§ **Requirement**
What lines in the data hold the string "fixed"? Show them.

§ **Supplied material**
First-principles data

A sheet of ZrSnSe4 was studied in DFT-r2SCAN, where its lowest zone-center optical phonon frequency (negative if imaginary) equals 28.48 cm⁻¹.
HfPd2 (space group I4/mmm) (+2.4% (001) biaxial strain, out-of-plane dimension fixed) was studied in PET-OMAD-S (machine-learned potential), where its lowest zone-center optical phonon frequency (negative if imaginary) equals 115.2 cm⁻¹.
hcp cobalt metal ((0001) biaxial strain, ε = -1.2%) was studied in MEAM (force field), where its lowest zone-center optical phonon frequency (negative if imaginary) equals 155.1 cm⁻¹.
Within PET-OMAD-S (machine-learned potential), InGaAsBi (space group Pmm2) is found to have a lowest zone-center optical phonon frequency (negative if imaginary) of 37.71 cm⁻¹.
cubic barium metatitanate (space group Pm-3m) was studied in DFT-PBEsol, where its lowest zone-center optical phonon frequency (negative if imaginary) equals -200.7 cm⁻¹, its direction-averaged optical dielectric constant equals 6.818, its directionally averaged long-wavelength refractive index equals 2.611 and its double refraction (n_e − n_o) equals 0.000. When BaTiO3 (Pm-3m) is measured, the refractive index is 2.4 (cubic, single crystal, approximate, above Curie point, interferometry). When BaTiO3 (P4mm) is measured, the electronic permittivity is 5.8 (from n squared). When BaTiO3 (tetragonal, P4mm) is measured, the size of the birefringence is 0.055 (single crystal, 298 K, negative, n_c - n_a = -0.055).
Within GFN1-xTB (tight binding), ordered In0.5Ga0.5N (space group P3m1) (+1.5% (0001) biaxial strain, out-of-plane dimension fixed) is found to have a lowest zone-center optical phonon frequency (negative if imaginary) of 79.67 cm⁻¹.
Within PET-OMat-S (machine-learned potential), CoNiCuAl3 (space group P4mm) is found to have a lowest zone-center optical phonon frequency (negative if imaginary) of 126.8 cm⁻¹.
ordered AlTe0.5Se0.5 (space group R3m) was studied in DFT (LDA), where its lowest zone-center optical phonon frequency (negative if imaginary) equals 55.56 cm⁻¹.
Mg2PBr (space group P3m1) ((0001) biaxial strain, ε = -2.4%) was studied in SevenNet-l3i5 (machine-learned potential), where its lowest zone-center optical phonon frequency (negative if imaginary) equals 73.28 cm⁻¹.
ordered Hf0.5Ti0.5Se2 (space group P-4m2) was studied in DFT-PBE, where its lowest zone-center optical phonon frequency (negative if imaginary) equals -86.55 cm⁻¹.
ordered Ge0.75Si0.25 (space group P3m1) (+3.6% shear, axes [1-100] and [0001]) was studied in DFT-PBE, where its lowest zone-center optical phonon frequency (negative if imaginary) equals 62.50 cm⁻¹.
Within revPBE, Hf3NbO8 (space group I-42m) is found to have a lowest zone-center optical phonon frequency (negative if imaginary) of -44.90 cm⁻¹.
ordered MgSe0.8Te0.2 (space group I-4m2) was studied in DFT-PBEsol, where its lowest zone-center optical phonon frequency (negative if imaginary) equals 41.45 cm⁻¹.
CsGeBrI2 (space group P4/mmm) was studied in rev-vdW-DF2, where its lowest zone-center optical phonon frequency (negative if imaginary) equals -106.6 cm⁻¹.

§ **Solution for this task**
HfPd2 (space group I4/mmm) (+2.4% (001) biaxial strain, out-of-plane dimension fixed) was studied in PET-OMAD-S (machine-learned potential), where its lowest zone-center optical phonon frequency (negative if imaginary) equals 115.2 cm⁻¹.
Within GFN1-xTB (tight binding), ordered In0.5Ga0.5N (space group P3m1) (+1.5% (0001) biaxial strain, out-of-plane dimension fixed) is found to have a lowest zone-center optical phonon frequency (negative if imaginary) of 79.67 cm⁻¹.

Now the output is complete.